## Problem requirements
For each of these statements, answer yes or no as to whether it agrees with the article below on Kellyanne Conway and the word "wall", and quote the exact words that decide it: (a) The partial government shutdown has lasted for more than a month. (b) Abby Phillip is a reporter for CBS. (c) Trump announced his run for president in June 2015.

## Page text
Hours after Trump tweeted “BUILD A WALL,” Conway says, “I’m asking why you and the polling questions, respectfully, are still saying ‘wall.’”

Counselor to the president Kellyanne Conway on January 18, 2019.
Counselor to the president Kellyanne Conway on January 18, 2019.
Counselor to the president Kellyanne Conway on January 18, 2019.
Chip Somodevilla/Getty Images

After more than a month, the government is still partially shut down. Now the meaning and usage of the word “wall” is apparently up for debate.

In a confusing discussion with CNN reporter Abby Phillip, White House counselor Kellyanne Conway asked why Phillip and recent CBS polls on the ongoing government shutdown kept referring to a “wall” rather than “steel slat barriers.” After nearly four years of demanding a border wall even at the cost of an unpopular government shutdown, the Trump administration now appears to wish to avoid the word “wall” at all costs.

“I’m asking why you and the polling questions, respectfully, are still saying ‘wall’ when the president said you can call it whatever you want,” Conway said.

When Phillip responded that President Trump had referred to the wall on Twitter Wednesday morning — tweeting, “BUILD A WALL & CRIME WILL FALL” — Conway reiterated her statement: “The president has said many times ... publicly call it what you want to call it but let’s secure our border.”

Trump has referred to a “wall” on the border since he announced his run for president in June 2015, even featuring a multi-step plan to make Mexico pay for a border wall on his campaign website under the headline “Pay for the Wall” and making it the subject of his third executive order. But whether to refer to physical barriers on the Southern border as a “wall” isn’t about semantics, but about whether Trump can get funding to build on the border at all.

## Data supplied
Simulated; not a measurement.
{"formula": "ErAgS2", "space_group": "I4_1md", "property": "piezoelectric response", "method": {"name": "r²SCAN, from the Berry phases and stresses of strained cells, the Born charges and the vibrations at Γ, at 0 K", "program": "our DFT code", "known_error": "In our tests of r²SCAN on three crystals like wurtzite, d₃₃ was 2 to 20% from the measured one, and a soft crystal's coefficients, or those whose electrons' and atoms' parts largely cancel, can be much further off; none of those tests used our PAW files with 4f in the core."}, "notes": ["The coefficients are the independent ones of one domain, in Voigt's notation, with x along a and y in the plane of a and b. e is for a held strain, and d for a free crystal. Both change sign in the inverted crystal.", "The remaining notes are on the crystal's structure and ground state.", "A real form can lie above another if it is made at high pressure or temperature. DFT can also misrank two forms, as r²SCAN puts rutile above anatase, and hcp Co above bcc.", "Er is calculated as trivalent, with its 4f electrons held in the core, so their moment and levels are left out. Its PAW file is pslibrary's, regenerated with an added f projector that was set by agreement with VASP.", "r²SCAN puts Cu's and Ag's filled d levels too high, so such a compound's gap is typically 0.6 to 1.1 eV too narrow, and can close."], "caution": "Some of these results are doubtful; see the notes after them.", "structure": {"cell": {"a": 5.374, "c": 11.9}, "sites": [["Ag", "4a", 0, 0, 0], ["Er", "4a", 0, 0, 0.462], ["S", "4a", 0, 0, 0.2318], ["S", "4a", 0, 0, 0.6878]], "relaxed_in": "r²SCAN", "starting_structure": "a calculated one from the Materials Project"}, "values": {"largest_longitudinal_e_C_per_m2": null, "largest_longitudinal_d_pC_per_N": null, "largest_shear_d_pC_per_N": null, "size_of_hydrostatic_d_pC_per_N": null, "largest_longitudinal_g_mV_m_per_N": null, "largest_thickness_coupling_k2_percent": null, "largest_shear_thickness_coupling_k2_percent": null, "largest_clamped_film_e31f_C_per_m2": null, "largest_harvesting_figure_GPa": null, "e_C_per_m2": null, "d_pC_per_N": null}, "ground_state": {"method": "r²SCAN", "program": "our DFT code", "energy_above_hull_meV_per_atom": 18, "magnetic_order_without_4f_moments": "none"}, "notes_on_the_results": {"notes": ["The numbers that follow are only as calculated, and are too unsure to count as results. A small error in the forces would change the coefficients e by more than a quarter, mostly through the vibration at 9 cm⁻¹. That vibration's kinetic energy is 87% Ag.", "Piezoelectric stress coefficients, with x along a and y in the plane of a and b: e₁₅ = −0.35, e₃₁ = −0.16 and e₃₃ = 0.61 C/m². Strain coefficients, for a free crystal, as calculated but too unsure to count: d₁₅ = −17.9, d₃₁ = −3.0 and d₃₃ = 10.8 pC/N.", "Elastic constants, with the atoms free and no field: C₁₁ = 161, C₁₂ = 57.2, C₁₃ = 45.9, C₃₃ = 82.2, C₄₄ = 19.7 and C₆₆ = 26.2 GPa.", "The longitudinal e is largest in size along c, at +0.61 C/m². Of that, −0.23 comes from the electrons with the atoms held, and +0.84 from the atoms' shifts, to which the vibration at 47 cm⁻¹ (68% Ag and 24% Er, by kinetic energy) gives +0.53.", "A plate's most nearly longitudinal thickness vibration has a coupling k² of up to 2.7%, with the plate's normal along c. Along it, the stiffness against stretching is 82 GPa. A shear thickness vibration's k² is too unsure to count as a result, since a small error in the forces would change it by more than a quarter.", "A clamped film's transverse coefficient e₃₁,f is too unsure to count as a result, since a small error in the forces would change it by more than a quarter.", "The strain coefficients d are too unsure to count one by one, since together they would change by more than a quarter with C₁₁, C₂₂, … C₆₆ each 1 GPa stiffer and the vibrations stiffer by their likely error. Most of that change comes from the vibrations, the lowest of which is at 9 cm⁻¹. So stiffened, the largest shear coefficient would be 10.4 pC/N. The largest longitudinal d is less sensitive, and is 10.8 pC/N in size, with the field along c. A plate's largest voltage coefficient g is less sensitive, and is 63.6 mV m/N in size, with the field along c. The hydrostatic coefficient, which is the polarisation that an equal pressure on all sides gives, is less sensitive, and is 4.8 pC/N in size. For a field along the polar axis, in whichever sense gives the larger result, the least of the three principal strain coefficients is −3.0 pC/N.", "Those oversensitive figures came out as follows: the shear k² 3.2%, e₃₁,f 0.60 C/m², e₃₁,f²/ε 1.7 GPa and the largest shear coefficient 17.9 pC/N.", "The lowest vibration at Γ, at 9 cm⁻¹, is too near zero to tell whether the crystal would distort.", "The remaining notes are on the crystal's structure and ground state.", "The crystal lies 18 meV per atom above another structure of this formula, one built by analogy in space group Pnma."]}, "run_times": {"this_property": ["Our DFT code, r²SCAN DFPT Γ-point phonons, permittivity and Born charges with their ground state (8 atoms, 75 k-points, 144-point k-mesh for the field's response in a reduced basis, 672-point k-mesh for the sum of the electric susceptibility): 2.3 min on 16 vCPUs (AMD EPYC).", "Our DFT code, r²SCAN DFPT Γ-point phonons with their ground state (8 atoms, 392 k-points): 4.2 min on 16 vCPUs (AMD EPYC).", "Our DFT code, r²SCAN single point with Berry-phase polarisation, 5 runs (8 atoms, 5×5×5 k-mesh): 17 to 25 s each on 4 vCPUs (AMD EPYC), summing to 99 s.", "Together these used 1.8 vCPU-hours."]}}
--
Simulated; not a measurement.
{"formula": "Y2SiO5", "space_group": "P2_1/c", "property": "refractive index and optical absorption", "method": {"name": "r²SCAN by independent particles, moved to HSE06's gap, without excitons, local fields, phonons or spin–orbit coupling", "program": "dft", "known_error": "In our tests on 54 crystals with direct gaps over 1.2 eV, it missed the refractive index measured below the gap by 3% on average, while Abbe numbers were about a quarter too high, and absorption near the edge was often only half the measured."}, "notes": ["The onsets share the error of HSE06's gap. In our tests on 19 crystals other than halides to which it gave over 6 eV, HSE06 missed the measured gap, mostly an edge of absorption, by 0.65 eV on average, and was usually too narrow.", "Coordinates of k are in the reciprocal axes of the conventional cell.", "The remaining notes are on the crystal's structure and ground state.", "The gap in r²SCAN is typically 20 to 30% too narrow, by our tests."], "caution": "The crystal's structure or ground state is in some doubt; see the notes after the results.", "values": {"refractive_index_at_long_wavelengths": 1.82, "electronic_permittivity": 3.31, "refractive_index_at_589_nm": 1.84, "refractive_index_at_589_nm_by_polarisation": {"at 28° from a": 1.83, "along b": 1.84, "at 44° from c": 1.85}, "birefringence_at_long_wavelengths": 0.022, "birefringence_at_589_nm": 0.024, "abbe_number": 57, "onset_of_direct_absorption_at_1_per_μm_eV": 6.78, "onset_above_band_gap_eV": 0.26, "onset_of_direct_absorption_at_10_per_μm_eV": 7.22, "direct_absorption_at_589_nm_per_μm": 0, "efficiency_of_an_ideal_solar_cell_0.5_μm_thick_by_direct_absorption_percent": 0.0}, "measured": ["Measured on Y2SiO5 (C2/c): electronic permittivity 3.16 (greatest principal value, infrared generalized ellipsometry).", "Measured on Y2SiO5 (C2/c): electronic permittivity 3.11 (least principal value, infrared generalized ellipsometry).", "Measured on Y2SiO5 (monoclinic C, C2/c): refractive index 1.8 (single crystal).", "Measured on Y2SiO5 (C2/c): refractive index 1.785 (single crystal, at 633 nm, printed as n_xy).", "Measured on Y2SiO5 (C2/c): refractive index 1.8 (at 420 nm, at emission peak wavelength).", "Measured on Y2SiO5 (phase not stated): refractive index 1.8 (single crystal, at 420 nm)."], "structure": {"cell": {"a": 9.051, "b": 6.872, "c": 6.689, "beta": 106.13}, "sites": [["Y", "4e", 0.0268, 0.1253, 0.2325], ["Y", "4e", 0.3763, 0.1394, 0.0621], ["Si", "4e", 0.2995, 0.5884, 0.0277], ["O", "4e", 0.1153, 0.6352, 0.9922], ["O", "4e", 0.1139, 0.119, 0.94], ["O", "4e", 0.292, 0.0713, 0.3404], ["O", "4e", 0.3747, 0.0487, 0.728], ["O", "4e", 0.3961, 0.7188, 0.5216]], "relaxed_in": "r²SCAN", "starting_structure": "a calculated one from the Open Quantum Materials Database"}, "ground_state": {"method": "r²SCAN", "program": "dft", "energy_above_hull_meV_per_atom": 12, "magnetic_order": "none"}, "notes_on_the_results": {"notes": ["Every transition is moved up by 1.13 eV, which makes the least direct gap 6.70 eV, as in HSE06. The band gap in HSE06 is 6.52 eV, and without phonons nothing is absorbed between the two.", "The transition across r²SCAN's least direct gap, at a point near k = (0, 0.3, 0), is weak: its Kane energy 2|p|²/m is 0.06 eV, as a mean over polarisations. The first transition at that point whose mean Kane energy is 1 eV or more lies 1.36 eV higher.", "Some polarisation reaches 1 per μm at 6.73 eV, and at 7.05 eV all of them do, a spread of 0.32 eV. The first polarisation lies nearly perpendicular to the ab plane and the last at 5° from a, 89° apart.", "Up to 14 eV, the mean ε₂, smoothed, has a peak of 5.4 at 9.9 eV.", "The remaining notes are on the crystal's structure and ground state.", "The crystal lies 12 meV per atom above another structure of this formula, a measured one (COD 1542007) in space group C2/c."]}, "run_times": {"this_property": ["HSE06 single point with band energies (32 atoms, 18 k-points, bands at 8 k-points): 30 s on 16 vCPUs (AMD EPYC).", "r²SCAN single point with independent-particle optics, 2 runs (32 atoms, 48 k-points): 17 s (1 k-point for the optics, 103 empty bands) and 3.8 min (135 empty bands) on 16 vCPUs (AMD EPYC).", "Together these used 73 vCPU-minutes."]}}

## Your solution
(a) Yes: "After more than a month, the government is still partially shut down."
(b) No: "CNN reporter Abby Phillip"
(c) Yes: "since he announced his run for president in June 2015"